Newton Gunasinghe was born in Nawalapitiya on April 5, 1946. He received his primary education at Nawalapitiya, secondary education at the Wickramabahu Central College at Gampola and entered the University of Peradeniya in 1963. In 1973 he received his Master’s degree in sociology from the University of Monash, Australia, and his Ph.D from the University of Sussex in 1979.

He’s the first Marxist Anthropologist produced by Sri Lanka, who initiated the tradition of rigorous Marxist scholarship. Combining Marxist theory with intensive field research his doctoral dissertation focused on production relations in the Kandyan country-side and was published by SSA in 1990. Moving towards a creative synthesis of Marx, Althusser, Gramsci, he produced some brilliant essays on ethnicity, ideology and violence in a political and polemical climate of extreme Sinhala and Tamil nationalism, Gunasinghe’s interventions created an intellectual internationalism.

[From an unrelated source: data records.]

First-principles data

Formula  Symmetry  System  Theory  Remark  Result  measured
CoMnS3  P21/m  (100) surface, 11.3 Å film  WC  -  density of states within about 0.2 eV of the Fermi level 0.559 states/eV per atom; spin polarisation near the Fermi level 6.17 %; largest spin moment on one atom 2.878 μB  -
orthorhombic Si5C  Cmc21, orthorhombic  N-for-C substitution (N_C), substituted fraction x = 1/6  r²SCAN  -  substitution energy -1.18 eV  -
monoclinic AlCdCuTe3  Cm, monoclinic  (0 1 0) surface plane, 6.5-Å-thick slab  WC  -  calculated band gap 0.92 eV  -
monoclinic Sn4CuAu2  C2/m, monoclinic  (0 0 1) surface plane, 11.7-Å-thick slab  r²SCAN  -  surface energy 0.57 J/m2  -
trigonal Nb5Ta4  P-3m1, trigonal  Hf-for-Ta substitution (Hf_Ta) (next to 8 Nb), substituted fraction x = 1/16  r²SCAN+rVV10  doubtful: it includes the strain energy of another functional's geometry  substitution energy 0.32 eV  -
Ta5MoC5  P1  -  r²SCAN+rVV10  -  formation energy -0.65 eV/atom  -
monoclinic NiY2Si2  C2/m, monoclinic  (0 1 0) surface plane, 8.3-Å-thick slab  vdW-DF3-opt2  -  work function 3.83 eV  -
monoclinic KGeF2I  P21/m, monoclinic  -  GGA-PBEsol  -  shear modulus (Hill average) 5.17 GPa; Young's modulus (Hill average) 13.44 GPa; highest zone-centre vibration of the computed cell 520.6 cm⁻¹; longitudinal speed of sound in a polycrystal 2.316 km/s  -
CuSnSb2  I-42d  neutral Sn vacancy, 32-atom cell  GGA-PBEsol  -  density of states within about 0.4 eV of the Fermi level 0.515 states/eV per atom  -
La2Sb  P4/nmm  (101) surface, 12.3 Å film  r²SCAN  doubtful  density of states within about 0.2 eV of the Fermi level 1.153 states/eV per atom  -
orthorhombic Zn7CdO8  Pmm2, orthorhombic  neutral Zn monovacancy (V_Zn) (site 4 of 4), 32-atom simulation cell  GGA-PBEsol  doubtful: the moment doesn't fit the electron count, so bands are partly filled on this k-mesh  net spin moment of the cell 1.429 μB; largest spin moment on one atom 0.266 μB  -
Hf3S5Te  P31m  sheet, 2 layers  HSE12  -  ionization energy 6.54 eV  -
tetragonal IrCo7Ti8  I4/mmm, tetragonal  -  r²SCAN  -  density 7.549 g/cm³; mean distance to the nearest neighbour 2.582 Å; lattice constant a 8.496 Å; lattice constant c 6.020 Å; mean distance from Ir to its 12 nearest neighbours 2.759 Å; mean distance from Co to its 12 nearest neighbours 2.734 Å  -
K2NiF4-type SnBa2O4  -  Na-for-Sn substitution (Na_Sn), substituted fraction x = 1/5  HSE  doubtful: differences from other cells or methods may come from unequal k-meshes, smearings or other settings  largest spin moment on one atom 0.861 μB  -
rhombohedral Zr4ScSe8  R-3m, rhombohedral  -  GFN1-xTB (tight binding)  doubtful: it relaxed to a cell whose proportions differ from the given one's by over 8%  density of states within about 0.4 eV of the Fermi level 2.985 states/eV per atom  -
monoclinic Ir5Mo  C2/m, monoclinic  (1 1 0) surface plane, 10.4-Å-thick slab  r²SCAN+SOC  -  density of states within about 0.2 eV of the Fermi level 0.968 states/eV per atom  -
tetragonal Au4Rh  I4/m, tetragonal  (1 1 0) surface plane, 13.5-Å-thick slab  HSEsol  -  density of states within about 0.2 eV of the Fermi level 0.490 states/eV per atom  -
hexagonal Fe3Mn3Ge2  P-6m2, hexagonal  -  r²SCAN  -  lattice constant a 5.319 Å; lattice constant c 4.261 Å  -
orthorhombic PtPu  Cmcm, orthorhombic  (0 0 1) surface plane, 12.7-Å-thick slab  DFT-LDA  doubtful: it includes the strain energy of another functional's geometry  surface energy 1.56 J/m2  -
tetragonal ZnGeAs2  P-4m2, tetragonal  Si-for-Ge substitution (Si_Ge), substituted fraction x = 1/8  r²SCAN  -  density of states within about 0.4 eV of the Fermi level 0.051 states/eV per atom  -
monoclinic SnSi7C8  C2, monoclinic  neutral C monovacancy (V_C) (site 3 of 4), relative to the pure elements, supercell of 48 atoms  HSE  doubtful: it includes the strain energy of another functional's geometry  formation energy 4.97 eV  -
orthorhombic Au2PdMg8  Immm, orthorhombic  (0 0 1) surface plane, 12.5-Å-thick slab  DFT-LDA  doubtful: it includes the strain energy of another functional's geometry  surface energy 1.25 J/m2  -
hexagonal Bi2Si3O9  P63/m, hexagonal  Se-for-Bi substitution (Se_Bi), substituted fraction x = 1/4  GGA-PBEsol  -  substitution energy 4.78 eV  -
stannite-type ZnCu2SiTe4  -  vanadium-for-Zn substitution, substituted fraction x = 1/5  r²SCAN0  doubtful: the run may have ended in a false, metastable or unconverged electronic or spin state  calculated widest gap near the Fermi level 0.977 eV; net spin moment of the cell 1 μB; largest spin moment on one atom 2.258 μB  undoped ZnCu2SiTe4 (stannite, I-42m): band gap 1.47 eV (300 K, direct)
orthorhombic GaAu5Sc6  Cmmm, orthorhombic  -  r²SCAN+SOC  -  calculated band gap 0.00 eV  -
orthorhombic AlAu  Pnma, orthorhombic  (0 1 0) surface plane, 3.5-Å-thick slab  MGGAC  doubtful  density of states within about 0.2 eV of the Fermi level 0.383 states/eV per atom  -
HgZnSeTe  Pmn21  -  Stillinger-Weber (force field)  -  bulk modulus 57 GPa  -
hexagonal GaMg2  P63/mmc, hexagonal  (0001) surface plane, 21.6-Å-thick slab  optB86b-vdW  -  work function 3.83 eV  -
monoclinic RhFe5  C2/m, monoclinic  -  r²SCAN  -  density of states within about 0.2 eV of the Fermi level 0.479 states/eV per atom; spin polarisation near the Fermi level -48.26 %; largest spin moment on one atom 2.965 μB  -
monoclinic Sn3CdO4  P21/m, monoclinic  neutral Sn-on-Cd antisite defect (Sn_Cd), relative to the pure elements, supercell of 32 atoms  r²SCAN+rVV10  -  formation energy -1.34 eV  -
orthorhombic PdYAs  Pnma, orthorhombic  (1 0 0) surface plane, 6.9-Å-thick slab  GGA-PBEsol  -  surface energy 1.52 J/m2  -
monoclinic In4AsSb3  C2/m, monoclinic  (0 1 0) surface plane, 8.3-Å-thick slab  DFT-LDA  -  density of states within about 0.2 eV of the Fermi level 0.552 states/eV per atom  -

During his school days in the early 60s he was attracted to radical politics of the Communist party. He was a student leader as well as a trade union activist in the Kandy-Nawalapitiya working class belt. He was the founder of the Workers and Peasants Institute in Kandy.  He was also the President of the Lanka General Services Union, a plantation based trade union in Kandy. As a founding member of the Movement for Inter-Racial Justice and Equality (MIRJE), he was an activist in promoting ethnic peace and human rights in Sri Lanka.

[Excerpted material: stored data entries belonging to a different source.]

Simulation summary

Formula; System; Method; Remark; Result
gas-phase oxidative addition WCp2 + SiH4 → WH(SiH3)Cp2; -; PW6B95-D3(BJ)//ωB97X-D3(BJ); "the same calculation in ωB97M-V missed its lab check on activation energies; part of the path wasn't followed, so the barrier may be higher; strong spin-orbit coupling is left out"; transition-state enthalpy at 298 K (relative to the separated reactants, triplet path) 28.9 kJ/mol
CH3O adsorbed on Al/Ni-terminated NiAl(110); -; RPBE//rev-vdW-DF2; the same calculation in rev-vdW-DF2 missed its lab check; reaction energy to form it from the gases CH4, H2O and H2 0.98 eV
non-crystalline HfO2 on top of a single MoS2 monolayer; "Hf atom (bonded to 7 O at 2.01 to 2.28 Å and 1 H at 2.27 Å; bonded to the added H; 5.7 Å into the amorphous HfO2 from the interface) at interstitial H (charge +1; 3.7 Å into the amorphous HfO2 from the interface) in a stack"; PBEsol ΔSCF on HSE06+D3(BJ) geometries; "atoms' shifts narrowly missed their lab check; one small model of the interface; the frozen core made Hf's shifts 21% too large in test molecules"; "EB(Hf 4f, with defect) − EB(Hf 4f, same atom without defect) 0.41 eV; Hf 4f ΔBE, initial-state part (with defect minus without, same atom) 0.41 eV; final-state component of the Hf 4f CLS vs. the same atom in the defect-free cell 0.00 eV"
isolated neutral Cr–Cs diatomic system; lowest electronic state found, classical scattering by the repulsive part of the potential, by centre-of-mass energy; scalar-relativistic CCSD(T); "not checked against measurements; less sure, as one determinant describes the pair poorly"; "MTCS at 100 eV 4.70 Å²; MTCS at 300 eV 2.88 Å²; MTCS at 1000 eV 1.51 Å²; MTCS at 3000 eV 0.785 Å²"
polar Pca2₁ phase of Hf0.5Zr0.5O2 with 12.5 cat.% Y and compensating vacancies on 3.12% of O sites; (111) film at -2% biaxial strain, one quasi-random Hf14Zr14Y4O62 cell, single domain, axis 1 the long one and 3 along the polarization as counted from fluorite; r2SCAN+rVV10; not checked against measurements; d33,eff of a clamped film along the film normal -2.41 pm/V
gaseous AsF3; -; PBE0-D3(BJ); -; "molecular dipole 2.54 D; ε_HOMO -10.06 eV; computed HOMO/LUMO gap, ΔEH-L 8.92 eV; ZPVE 17.8 kJ mol⁻¹; entropy at 298 K and standard pressure 289 J/(mol K); harmonic wavenumber of the strongest infrared band 696 cm-1"
SiO2 (amorphous, 4.1 surface F per nm²); "O atom (in C4H12HfO4; bonded to C and Hf, and to Si of the surface) of reacted Hf(OMe)4 (split into C3H9HfO3 (on O) and CH3O (on Si)), coverage 0.69 per nm²"; PBEsol ΔSCF on r2SCAN+rVV10 geometries; "not checked against measurements; one small patch, and a learned potential made the glass; the surface is metastable, as it has a lower form; other products may be lower"; O 1s binding energy shift relative to O bonded to C and Hf in gas-phase Hf(OMe)4 1.86 eV
the gas-phase reaction [Mg(OMe)2]2 → 2 Mg(OMe)2; -; a collision-limit estimate on CCSD(T)//PBE0-D3(BJ); not checked against measurements; "upper-bound log10 k(p→∞) at 200 °C, with k in s⁻¹ -14.8; upper-bound log10 k(p→∞) at 300 °C, with k in s⁻¹ -9.4; upper-bound log10 k(p→∞) at 400 °C, with k in s⁻¹ -5.6"
HfO2 (monoclinic, (001) orientation) on SiO2 (amorphous); "O atom (bonded to 1 Si at 1.65 Å and 2 Hf at 2.11 to 2.44 Å; 1.5 Å from the defect's centre; 0.3 Å into the monoclinic HfO2 from the interface) at an O vacancy (charge +2; 1.8 Å into the monoclinic HfO2 from the interface) in a stack"; PBEsol ΔSCF on HSE06 geometries; "atoms' shifts narrowly missed their lab check; one small model of the interface; atoms move off their sites"; "EB(O 1s, with defect) − EB(O 1s, same atom without defect) 1.63 eV; O 1s ΔBE, initial-state part (with defect minus without, same atom) 1.88 eV; final-state component of the O 1s CLS vs. the same atom in the defect-free cell -0.25 eV"
skutterudite iridium triphosphide; -; rev-vdW-DF2; not checked against measurements; formation enthalpy at 298 K including harmonic vibrational contributions, with solid Ir and black phosphorus as reference states -0.650 eV/atom
the reaction SiI2CH2CHCH2* → CH2CHCH2* + SiI2* on Co/Si-terminated CoSi(100); -; rev-vdW-DF2; close to its periodic image, so may depend on the cell's size; "d(C–Si) at the transition state for the bond being cleaved 2.50 Å; TS imaginary mode frequency with a frozen slab (absolute value) 144 cm-1; total net Bader charge of the adsorbed species in the TS geometry -0.45 e; ΔE_ZPE‡ for the forward reaction -0.03 eV"
wurtzite AlN alloyed with Y at 8.33% of the cation sites; (0001) film at +2% biaxial strain, one quasi-random Al44Y4N48 cell; DFT (PBEsol); not checked against measurements; "ε11^S (static, ⊥ c) 9.34; ε∥(0) for E ∥ c at fixed strain 11.62"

Newton Gunasinghe was a senior lecturer in the Department of Sociology at the University of Colombo, when he passed away on the 31st of October, 1988.

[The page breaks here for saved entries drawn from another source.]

Computed values

Formula & System & Theory & Remark & Result \\
\hline
α-quartz SiO2 & O vacancy paired with substitutional C on the Si site, charge +2, C1 symmetry, local vibrational mode: the highest of 2 found about its light atoms, mainly a stretch of O-C & RPBE at r2SCAN's lattice & its lab check passed, but had no case like this; further local modes may be missing & ω_harm 1485 cm^-1 \\
rhodium (211) surface with adsorbed CH2CHCHCH2 & simulation cell of 1.07 nm² in the surface plane & r2SCAN+rVV10//rev-vdW-DF2 & at best metastable in rev-vdW-DF2; a forced packing, past saturation; the slab's lower magnetic state isn't used & mean adsorption energy (per adsorbate, negative for favorable adsorption) at a surface density of 4.7 nm⁻² -1.73 eV \\
the gas-phase dissociation AlH2(OH) → AlH2 + OH & - & PBE0-D3(BJ)//ωB97X-D3(BJ) & not checked against measurements & ΔE_diss(0 K) 5.29 eV \\
gas-phase reaction Ru(cyclo[CHCHCHCHN])(EtCp) + Si(OH)(NH2)3 → Ru(OSi(NH2)3)(EtCp) + cyclo[CHCHCHCHNH] & second reactant: a molecular model of a silanol on nitride; surface modeled: silicon nitride & transition-state theory with Eckart tunneling on ωB97M-V//ωB97X-D3(BJ) & not checked against measurements; another of the model's groups binds in the highest saddle, which may lie too low; part of the path wasn't followed, so the barrier may be higher & log10 of the ratio of reaction rate to collision rate at 100 °C in the high-pressure limit -17.4; log10 of the ratio of reaction rate to collision rate at 200 °C in the high-pressure limit -15.2; log10 of the ratio of reaction rate to collision rate at 300 °C in the high-pressure limit -13.8; log10 of the ratio of reaction rate to collision rate at 400 °C in the high-pressure limit -12.8 \\
amorphous In-Ga-Zn oxide (In:Ga:Zn = 1:3:2) & O atom (bonded to 3 Ga; 3.29 Å from the defect) at interstitial H (charge -1; as a hydroxyl; nearest metals Ga at 2.5 Å, Zn at 2.5 Å, Ga at 2.6 Å, In at 3.0 Å and Zn at 3.4 Å) & r2SCAN meta-GGA & such values missed their lab check; a learned potential made the glass; metals trap two of the electrons, and in HSE06 such forms are almost never as stable as charge +1 & C_Q (e²qQ/h) of ¹⁷O 5.84 MHz; EFG tensor asymmetry 0.16 \\
beta-Si3N4 & N vacancy paired with substitutional Mg on the Si site, N site in a shell of 3 Si, mean radius 1.74 Å, charge states -2 and -3 with net moments of 1 μB and 0 μB respectively & DD-r2SCAN & the pair isn't bound at some charges & (3-/2-) CTL above the VBM 5.57 eV; (3-/2-) CTL below the CBM 1.38 eV \\
Ru(0001), with a quarter layer of O in hcp hollows (2×2) & W atom (in Cl3OW; bonded to O and 3 Cl, and to O and Ru of the surface) of reacted WOCl4 (split into Cl3OW (on O and Ru) and Cl (on Ru)), coverage 0.99 per nm² & r2SCAN+rVV10 & other products may be lower & tungsten–oxygen bond length 1.69 Å; shortest W–Cl bond length 2.30 Å; largest bonded W–Cl distance 2.46 Å; W–O(surf) bond length 2.27 Å; W–Ru(surf) bond length 2.49 Å; height relative to the topmost heavy atom of the surface before adsorption 1.3 Å \\
model native oxide of Cu: Cu2O(100), bridging OH coverage 5.6 per nm² & reaction AcOH → OAc* + H* (by O-H scission; AcOH = acetic acid), 1.43 nm² supercell, gas pressure 10 Pa & transition-state theory on HSE06-D3(BJ)//r2SCAN+rVV10 & r2SCAN+rVV10 missed its lab check on sticking probabilities; the product can fall back, so it assumes a further step that takes 1 s; with estimated vibrations & base-10 logarithm of the per-site net rate in s⁻¹ at 150 °C, assuming no competing reactions -8.2; base-10 logarithm of the per-site net rate in s⁻¹ at 250 °C, assuming no competing reactions -9.3; base-10 logarithm of the per-site net rate in s⁻¹ at 350 °C, assuming no competing reactions -10.0; base-10 logarithm of the per-site net rate in s⁻¹ at 450 °C, assuming no competing reactions -10.5 \\
MoF6 on p(2×1)-O/W(110), 0.5 ML O in threefold hollows & associative (non-dissociative) adsorption at 0.88 nm⁻² & r2SCAN+rVV10 & at best metastable, as a reacted form is lower in r2SCAN+rVV10 & distortion energy of the surface on adsorption 0.29 eV; adsorbate distortion energy 1.45 eV; interaction energy between the deformed adsorbate and the deformed surface -3.57 eV; non-local dispersion part of the adsorption energy -0.43 eV \\
the gas-phase reaction AlH3 → AlH2 + H & - & a collision-limit estimate on r2SCAN-D4//PBE0-D3(BJ) with Lindemann falloff & not checked against measurements & log10 of the upper-bound first-order rate constant (s⁻¹) at 300 °C under 100 Pa of N2 -18.9 \\
AlN(0001), with NH2 on three in four of the top Al atoms and NH3 on the rest & reaction N-H* + hexyne → N-(hexyne·H)* (hexyne = 3-hexyne), 1.00 nm² cell, gas at 10 Pa & transition-state theory on rev-vdW-DF2//r2SCAN+rVV10 & this method missed its lab check on sticking probabilities; a higher saddle may lie on the way; a lower path may exist; the polar slab has an unscreened field; the product can fall back, so it assumes a further step that takes 1 s & base-10 logarithm of the per-site net rate in s⁻¹ at 150 °C, assuming no competing reactions -17.6; base-10 logarithm of the per-site net rate in s⁻¹ at 250 °C, assuming no competing reactions -14.5; base-10 logarithm of the per-site net rate in s⁻¹ at 350 °C, assuming no competing reactions -12.8; base-10 logarithm of the per-site net rate in s⁻¹ at 450 °C, assuming no competing reactions -12.8 \\
amorphous InGaZnO_x (In/Ga/Zn molar ratio 2/1/2) & In atom (neighbours O at 2.02, 2.10, 2.20, 2.37 and 2.42 Å; nearest metal Zn at 3.15 Å; 2.07 Å from the defect) at an O vacancy (charge +2; the missing O was bonded to 2 In and 1 Zn; nearest metals In at 2.1 Å, In at 2.4 Å, Zn at 2.7 Å, Ga at 3.1 Å and Zn at 3.4 Å) & LAK on r2SCAN geometries & such values missed their lab check, which had only other elements; a learned potential made the glass & C_Q (e²qQ/h) of ¹¹⁵In -317 MHz; EFG tensor asymmetry 0.63 \\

The editor, Sasanka Perera , is an anthropologist and senior lecturer at the Department of Sociology, University of Colombo. He obtained his BA from the University of Colombo in 1985. In 1989 he received his MA from the University of California, Santa Barbara. In 1991 he received his Ph.D from the same University. He conducted post-doctoral research at Princeton University, New Jersey until 1992.